A survey of companies from different sectors conducted by Institut Cerdà’s Crisis Management Support Service has found that 76% of the companies have incorporated the concept of business continuity as a strategic area in the last decade. This compares with the fact that only 24% of them had already developed this more than ten years ago. The survey also revealed that, on average, four people within a company work on business continuity, and in 63% of cases these people are in-house staff. This is a clear indication of the consideration and consolidation of this function in companies.
The concept of “business continuity” defines the capacity of an organization to continue delivering products or services to predetermined levels of acceptability following a disruptive incident. This concept was born in the 1970s with the emergence of disaster recovery plans. It has evolved to the point where there are now international standards, such as ISO 22301, to guide work in this area. These standards and guides facilitate the planning and implementation of business continuity in organizations. Institut Cerdà has a specific department, within the Crisis Management Support Service, to support companies in the implementation and development of business continuity plans and compliance with the ISO 22301 standard.

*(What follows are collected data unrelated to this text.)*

First-principles data

Calculations on the tin germanide SnGe₃ (P3m1) (shear strain of +4.5% between the [11̄00] and [0001] directions) with PW91 yield a density of states N(E) averaged over approximately EF ± 0.2 eV of 0.094 states/eV per atom.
Simulation summary

Crystal, System, Method, Remark, Result
amorphous SiO2 with an OH coverage of 4.1 nm⁻², "etch step (*O)2Si(OH)2 + HF(g) → (*O)2SiF(OH) + H2O(g) (HF replacing OH), initial Si site coordination: 4 O at 1.60/1.63/1.64/1.64 Å, A_cell = 1.45 nm²", r2SCAN+rVV10, "not checked against measurements; one patch of a glass that a learned potential made; one site of one small amorphous model; the surface is metastable, as it has a lower form", "adsorption energy before reaction (negative if bound) -0.62 eV; energy of reaction between the separated reactants and the separated products -0.25 eV; ΔE_rxn (separated reactants → separated products, most favourable site found) -0.31 eV; energy of the adsorbed products relative to the separated reactants, before desorption -0.44 eV; desorption energy (E_des) of the gas-phase product 0.19 eV"
"Si(111) with a full layer of H, one on each top Si atom", "etch step (*Si)SiCl3 + HCl(g) → *SiH + SiCl4(g) (HCl breaking the last Si-Si back bond; once the site has reacted with 2 HCl), surface area of 1.15 nm² per cell", r2SCAN+rVV10, not checked against measurements, "adsorption energy before reaction (negative if bound) -0.18 eV; ΔE_rxn (separated reactants → separated products, most favourable site found) -1.32 eV"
Calculated properties

Crystal	Symmetry	Functional	Result
CuLi₅Se₃	C2/c, No. 15	r²SCAN	volume 17.3 Å³ per atom
AgS₈Sn₃Tl₂	R3m, No. 160	r2SCAN+rVV10	mean Bader basin volume (Tl) 35.8 Å³; mean Bader basin volume (Ag) 16.5 Å³; mean Bader basin volume (Sn) 14.5 Å³; mean Bader basin volume (S) 28.5 Å³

DFT results

amorphous SiOCN (hydrogen content 11 at.%, cell composition Si<sub>40</sub>O<sub>40</sub>N<sub>18</sub>C<sub>10</sub>H<sub>14</sub>), reaction Si-C + NH3 → Si-NH2 + H-C of one molecule with one Si-C bond, at one 1.98 Å bond picked for a low transition state and for a low product, with the attacked Si bonded to 2 O, 1 N and 1 C, and the leaving C to 2 H and 2 Si at angles of 97°, 109° and 140° to the bond, with the molecule beside it, before it reacts by r2SCAN+rVV10 (remark: the glass is a bond-switching model; other bonds change too) → r(Si_attacked–C_leaving) 2.00 Å, separation between the Si under attack and the incoming molecule's N 3.14 Å, distance between the N of the molecule and the transferred H 1.02 Å, distance between the leaving-group carbon and the transferring hydrogen 2.82 Å
organosilicate glass (SiCOH) with CH2 as a quarter of its bridges (modelled as Si32C16O48H32), reaction Si-C + HF → Si-F + H-C of one molecule with one Si-C bond, at one 1.86 Å bond picked as typical, with the attacked Si bonded to 2 O and 2 C, and the leaving C to 2 H and 2 Si at angles of 107°, 110° and 115° to the bond, with the molecule beside it, before it reacts by r2SCAN+rVV10 (remark: the glass is a bond-switching model) → r(Si_attacked–C_leaving) 1.86 Å, separation between the Si under attack and the incoming molecule's F 4.58 Å, distance between the F of the molecule and the transferred H 0.97 Å, distance between the leaving-group carbon and the transferring hydrogen 2.98 Å
a-SiCN:H with 21 at.% H (modeled as Si<sub>46</sub>N<sub>32</sub>C<sub>26</sub>H<sub>28</sub>), reaction Si-C + NH3 → Si-NH2 + H-C of one molecule with one Si-C bond, at one 1.91 Å bond picked as typical, with the attacked Si bonded to 2 N and 2 C, and the leaving C to 4 Si at angles of 98°, 118° and 137° to the bond, in the product by r2SCAN+rVV10 (remark: the glass is a bond-switching model; other bonds change too) → r(Si_attacked–C_leaving) 2.98 Å, separation between the Si under attack and the incoming molecule's N 1.84 Å, distance between the N of the molecule and the transferred H 2.32 Å, distance between the leaving-group carbon and the transferring hydrogen 1.09 Å
a-SiCN:H with 39 at.% H (modeled as Si<sub>36</sub>N<sub>22</sub>C<sub>28</sub>H<sub>54</sub>), reaction Si-CH3 + HF → Si-F + CH4 of one molecule with one Si-CH3 bond, at one 1.85 Å bond picked for a low product, with the attacked Si bonded to 2 N and 2 C, and the leaving C to 3 H and 1 Si at angles of 108°, 110° and 114° to the bond, with the molecule beside it, before it reacts by r2SCAN+rVV10 (remark: the glass is a bond-switching model) → r(Si_attacked–C_leaving) 1.84 Å, separation between the Si under attack and the incoming molecule's F 3.66 Å, distance between the F of the molecule and the transferred H 0.97 Å, distance between the leaving-group carbon and the transferring hydrogen 2.98 Å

| Formula | Symmetry | System | Method | WF [eV] |
|---|---|---|---|---|
| ordered Zr2.5Ti0.5Zn2 (110) surface | P4/mmm, tetragonal | 6.9 Å film | HSE | 4.07 |
| CoCuSn4 (101) surface | P4/mmm, tetragonal | 14.4 Å film | OFR2 | 4.25 |
| Cr2AlC | R3m | (11-20) surface, 7.0 Å film | GGA-PBEsol | 4.09 |
| Hf2Co2Au | P4/mbm | (100) surface, 10.4 Å film | LDA | 4.11 |
| Co2NiSi3 | P-3m1 | (10-10) surface, 13.5 Å film | HSE | 5.03 |
| ZrNbO4 (110) surface | I41md, tetragonal | 7.2 Å film | LDA | 4.38 |
| Ti5Nb (110) surface | Amm2, orthorhombic | 7.8 Å film | MS0 | 3.59 |
| BaAg2AlSe4 | I222 | (001) surface, 12.0 Å film | GGA-PBEsol | 5.59 |
| ordered Ba0.5Ca1.5Ge (110) surface | Pmc21, orthorhombic | 4.3 Å film | optPBE-vdW | 2.57 |
| PtAl4Si (10-10) surface | R-3m, rhombohedral | 4.9 Å film | r²SCAN | 4.20 |
| Ba2Sr7 (0001) surface | P-3m1, trigonal | 12.3 Å film | WC | 0.91 |
| MgScPtAu (110) surface | F-43m, cubic | 6.9 Å film | r²SCAN | 3.93 |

Specifically, the ISO 22301 standard helps a company to identify and prioritize the threats it faces. It addresses the requirements of a management system to protect them from incidents that may cause interruptions in their activities, reduce the likelihood and the impact of these incidents occurring, and guarantee the subsequent recovery.
Business continuity is usually a strategic activity, conducted at a high level within organizations. It will probably include the presence and consideration of the Board of Directors. In fact, almost 30% of companies consulted have raised this function to the highest levels of responsibility in their organisation.